Content in Web Services

As I mentioned in an earlier post on Service vs. Product Design, services are easier to replicate and improve upon than products. Similarly, I think services, especially web services, are easier to create and improve upon than content. My new law, Saffer’s Law, is this:

It’s easier to create a content aggregator than it is to create content.

Hundreds of aggregators can grab content from the New York Times, but it’s much harder to create the content of the New York Times. It probably wouldn’t be hard (at least on the front-end) to make a better auction service than Ebay: the trick would be to move their millions of users (and their content) over to it. Just ask Amazon Auctions.

Now certainly creating (and constantly maintaining and upgrading) a great service is no easy task. But at the center of most web services is a kernel of content (this can be user-supplied) and that has to be good or the service is junk. You wouldn’t trade from an online brokerage if their stock quotes were bad. You wouldn’t go to Google if their search results sucked.

Similarly, at the center of most offline services is a product, and if the product sucks, no great service is going to save it for too long. If Starbuck’s coffee tasted like Maxwell House, you wouldn’t buy very much of it.

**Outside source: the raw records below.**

[PBE+D3(BJ)] SbPO₄ [No. 11], Si_P defect, site fraction 1/4: substitution energy = 0.70 eV
[PBE] HfZrSi₂O₈ [No. 119], Ge_Si defect (site 1 of 2), site fraction 1/6: substitution energy = 3.75 eV
[PBE] MgSiN₂ [No. 166], In_Mg defect, site fraction 1/7: substitution energy = 6.07 eV
[SevenNet-l3i5 (machine-learned potential)] Cd6SSe3Te2 [P3m1], Br substituting for Te (site 2 of 2), 1 in 6: substitution energy = -0.62 eV
[SevenNet-l3i5 (machine-learned potential)] bcc Fe, Ni_Fe defect, site fraction 1/32: substitution energy = -0.19 eV
[r²SCAN+rVV10] β-HfNI, Zr_Hf defect, site fraction 1/8 (remark: doubtful: it includes the strain energy of another functional's geometry): substitution energy = 0.03 eV
[PBE+D4] quartz (SiO₂) [No. 152], Al_Si defect, site fraction 1/9 (remark: doubtful: it includes the strain energy of another functional's geometry): substitution energy = 2.27 eV
[PBEsol] NiCo2S4 [I41/amd], Cr substituting for Ni, 1 in 4: substitution energy = 0.59 eV
[PBE+D3(BJ)] TaMoS₂Te₂ [No. 187], Sb_Mo defect, site fraction 1/4: substitution energy = 3.40 eV
[PBEsol] B1 SiC, B_C defect, site fraction 1/27: substitution energy = 1.11 eV
[PBEsol] MgZn₄Te₅ [No. 8], Sb_Te defect (site 5 of 5), site fraction 1/15 (remark: doubtful): substitution energy = 1.46 eV
[MS2] Ga₃P₂As [No. 156], Al_Ga defect (next to 4 P), site fraction 1/12 (remark: doubtful: it includes the strain energy of another functional's geometry): substitution energy = -0.73 eV
[r²SCAN] ZrTiPd2Si4 [Pm], As substituting for Si (site 1 of 4), 1 in 16: substitution energy = -0.21 eV
[MACE-MPA-0+D3(BJ) (machine-learned potential)] MgAl₂SiO₆ [No. 164], In_Mg defect, site fraction 1/4: substitution energy = 2.88 eV
[optB88-vdW] Mg₂MoN₂Cl [No. 187], Bi_Mo defect, site fraction 1/4: substitution energy = 2.68 eV
[PBE+D3] Ga₁₀AlInP₁₀As₂ [No. 1], Si_P defect (site 9 of 10), site fraction 1/10 (remark: doubtful: it includes the strain energy of another functional's geometry): substitution energy = 1.28 eV
[PBE] SrCaO2 [R-3m], P substituting for O, 1 in 14 (remark: doubtful: it includes the strain energy of another functional's geometry): substitution energy = 6.28 eV
[LDA] tetragonal WSi₂ [No. 139], Mo_W defect, -3.6% biaxial strain in the (001) plane, 1/9 doping (remark: doubtful: it includes the strain energy of another functional's geometry): substitution energy = -0.50 eV
[rev-vdW-DF2] SnZnS₂ [No. 166], N_S defect (next to 3 Zn), site fraction 1/16: substitution energy = 1.47 eV
[r²SCAN] wurtzite InP, Cd_In defect, site fraction 1/18 (remark: doubtful): substitution energy = 1.12 eV
[PET-MAD-S 1.6 (machine-learned potential)] Cd3Hg3SSe5 [P3m1], Te substituting for Se (site 3 of 5), 1 in 15: substitution energy = 0.48 eV
[SevenNet-0 (machine-learned potential)] In₅GaN₆ [No. 25], S_N defect (site 2 of 4), site fraction 1/12: substitution energy = -0.42 eV
[r²SCAN] Mg2CdZnO4 [P4/mmm], Cl substituting for O (next to 2 Cd and 4 Mg), 1 in 16: substitution energy = 4.51 eV
[PBE] In₂BPAs₂ [No. 119], Fe_B defect, site fraction 1/5: substitution energy = -1.28 eV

Calculated properties

Compound, Symmetry, Case, Functional, Net magnetic moment [μB per atom]
VSn2S5Se, Cm, "sheet, 1 layer", vdW-DF, 0.1
Co8Ti(100) slab, "I4/mmm, #139", t_film = 11.2 Å, DFT (PBEsol), 1.3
Computed values

BeSe2 (Pnnm) was studied in r2SCAN, where its cell volume per atom equals 17.8 Å^3/atom. zinc-blende MgSe (F-43m) (-1.5% biaxial strain in the (001) plane) was studied in r2SCAN, where its cell volume per atom equals 25.9 Å^3/atom.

First-principles data

- RbNa4SnSb (space group R3m, No. 160): r²SCAN calculated band-gap energy 0.00 eV
- CaSO4 (calcium sulfate) (space group I4_1/amd, No. 141): r²SCAN calculated band-gap energy 6.79 eV
- CuHgSi3As5 (space group P1, No. 1): HSE06 calculated band-gap energy 1.09 eV
- LiTaS2 (space group R3m): HSE06 calculated band-gap energy 1.20 eV
- LuCd2In (space group P4/mmm, No. 123): PBEsol calculated band-gap energy 0.00 eV
- Ce2N2Te (space group P-3m1): r²SCAN calculated band-gap energy 0.47 eV
- CaPtP2 (space group Cmcm, No. 63): HSE06 calculated band-gap energy 0.00 eV
- Mn5C2 (space group C2/c, No. 15): r²SCAN calculated band-gap energy 0.00 eV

DFT results

Compound & Case & Functional & Remark & ¹¹⁵In quadrupolar coupling constant C_Q [MHz] & Quadrupolar asymmetry parameter η_Q \\
\hline
low-density a-InGaZnO4 (ρ = 5.53 g/cm³) & In atom (neighbours O at 2.10, 2.12, 2.14 and 2.23 Å; H at 1.81 Å; nearest metal Ga at 3.16 Å; 1.81 Å from the defect) at interstitial H (charge -1; as H on metal; nearest metals In at 1.8 Å, In at 2.1 Å, Zn at 2.9 Å, In at 3.4 Å and In at 3.5 Å) & LAK on r²SCAN geometries & such values missed their lab check, which had only other elements; a learned potential made the glass; usually not the lowest form at this charge & -106 & 0.50 \\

Experiment gives GeO2 (rutile, P42/mnm) a band gap of 4.6 eV. Within r2SCAN+rVV10, GeO2 [C2/c] is found to have a calculated band gap of 3.94 eV.

Within mBEEF, the gallium aluminum nitride Ga2AlN3 [I-4m2] (biaxial ε∥ = -1.5%, (110) plane) is found to have a total energy per atom referenced to zero strain of 5.153 meV per atom and an average in-plane stress (tensile positive) of -5.148 GPa.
At the DFT-r2SCAN level, BaRu2SiP [I4mm] shows a volume of 20.2 Å³/atom.

According to RPA@PBEsol, Co3RuTa2 [R-3m, no. 166] (remark: doubtful: it includes the strain energy of another functional's geometry) has a formation energy of -0.15 eV/atom.

According to DFT-r2SCAN, ordered Sr0.5Ca0.5Ni4Sn2 [I422, no. 97] has a volume of 16.6 Å³/atom.

According to PBEsol+D3(BJ), MgSnBr6 [P312] has an elastic constant C33 of 63.07 GPa, an elastic constant C44 of 19.51 GPa, a Poisson's ratio (Hill average) of 0.293, a longitudinal speed of sound in a polycrystal of 3.594 km/s, a transverse speed of sound in a polycrystal of 1.944 km/s and an elastic Debye temperature of 216.3 K.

compound  symmetry  case  method  remark  result
Al6C3N2  R-3m  Si substituting for C (4-fold site), 1 in 12  GAM  -  substitution energy 3.20 eV
D024 Pt₃Zr  P6₃/mmc, #194  Hf_Zr (site 2 of 2), 1 of 8 replaced  WC  -  density of states within about 0.4 eV of the Fermi level 0.207 states/eV per atom
Sn₈PdAgNi₄  C2/m, #12  -  SG4  doubtful: it includes the strain energy of another functional's geometry  energy of mixing from Ni2AgSn4 and Ni2PdSn4 in the R-3m structure -0.219 meV/atom
RbO2F2  C2/m  (100) surface, 6.7 Å film  HSEsol  doubtful: it includes the strain energy of another functional's geometry  surface energy -0.02 J/m²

First-principles data

Sb4O4SeS in Pm was studied in r2SCAN+D3(BJ), where its formation energy equals -0.94 eV per atom.

AgCuIn2Se4 in I-42m was studied in HSE06 (remark: doubtful: it includes the strain energy of another functional's geometry), where its formation energy equals -0.56 eV per atom.

Within MACE-MPA-0 (machine-learned potential), Pd3CuZn2 in P4/mmm is found to have a formation energy of -0.45 eV per atom.

Al6Fe4IrRu in I4/mmm was studied in rev-vdW-DF2 (remark: doubtful: it includes the strain energy of another functional's geometry), where its formation energy equals -0.52 eV per atom.

Within r2SCAN, Hg6S2TeSe3 in P1 is found to have a formation energy of -0.23 eV per atom.

Within BEEF-vdW, Br2CdF2Rb2 in I4/mmm is found to have a formation energy of -2.15 eV per atom.

Cu4MgY in F-43m was studied in MACE-MPA-0 (machine-learned potential), where its formation energy equals -0.23 eV per atom.

Within SCAN, NTaZr3 in Pm-3m (remark: doubtful: it includes the strain energy of another functional's geometry) is found to have a formation energy of -0.76 eV per atom.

Computed values

When HfV6Sn6 (P6/mmm) is calculated with optB88-vdW, the density of states within about 0.4 eV of the Fermi level is 0.670 states/eV per atom.

We ran DFT (LDA) on Co substituting for Ni in RhNiSi2 (P4mm) (25% Co) and found that its density of states within about 0.4 eV of the Fermi level is 0.523 states/eV per atom.

We ran DFT-PBEsol on hexagonal Co₃N and found that its density of states within about 0.4 eV of the Fermi level is 1.242 states/eV per atom, its spin polarisation near the Fermi level is -43.45 % and its largest spin moment on one atom is 0.849 μB.

We ran DFT-r2SCAN on La₂OsFeSi₄ (Pm) and found that its density of states within about 0.4 eV of the Fermi level is 0.529 states/eV per atom.

We ran DFT-r2SCAN on the neutral Al_{In} defect in ordered ZrIn₀.₅Al₀.₅ (P4/mmm) (calculated in a cell of 32 atoms) (remark: doubtful: the average over energy may be far from the value at the Fermi level itself, and can even change the other way) and found that its density of states within about 0.4 eV of the Fermi level is 0.632 states/eV per atom.

When the neutral Nb_{Mo} defect (next to 6 Nb and 2 Ti) in TiNb₅Mo₆ (Immm) (calculated in a cell of 24 atoms) is calculated with DFT-PBEsol, the density of states within about 0.4 eV of the Fermi level is 0.887 states/eV per atom.

When the Zn_{Hf} defect in rock-salt HfC (Fm-3m) (1/16 substitution) is calculated with rVV10, the density of states within about 0.4 eV of the Fermi level is 0.232 states/eV per atom.

We ran DFT-PBEsol on Pd₈PtTe₆ (Pm) (intermediate defect pair) and found that its density of states within about 0.4 eV of the Fermi level is 0.525 states/eV per atom and its interaction energy of the pair (negative for attraction) is -0.002 eV.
DFT results

Formula; Case; Theory; Remark; Initial-state Zn 1s core-level binding energy shift relative to the Zn average in the defect-free film [eV]; Change in the atom's initial-state Zn 1s binding energy on introducing the defect [eV]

In the cavalcade of hype around Web 2.0, we shouldn’t forget that a focus on services at the expense of the content that helps fuel them, could leave us with some very shallow services.

One thought on “Content in Web Services

  1. I wonder if this is all somehow related to our collage culture? DJs mix samples from other songs to create their own. Writers pepper thier scripts with lengthy strings popculture references. Sculpters assemble works of nothing but found artifacts. Fashion designers pilfer from past decades. And journalists publish press releases and recycled op/eds as news.
    It seems to be easier to aggregate other people’s work than to come up with something entirely scratch. I suspect your law reaches far far beyond the web.
    No value judgement here, just an observation (well, except that bit about journalists).
    ps.
    Starbuck’s coffee is bitter, bitter, bitter. I suppose you could say that taste is in the toungue of the drinker, but I don’t think many coffee drinkers favor bitter over smooth.
    I used live in a neighorhood where there were about 3 coffee shops all about a block from one another. One was a starbucks, another was a local chain, and the third was entirely independent. The local chain had by far the best tasting coffee, yet there were always people at Starbucks. Those folks picked Starbucks over superior quality coffee for some reason–I just can figure it out.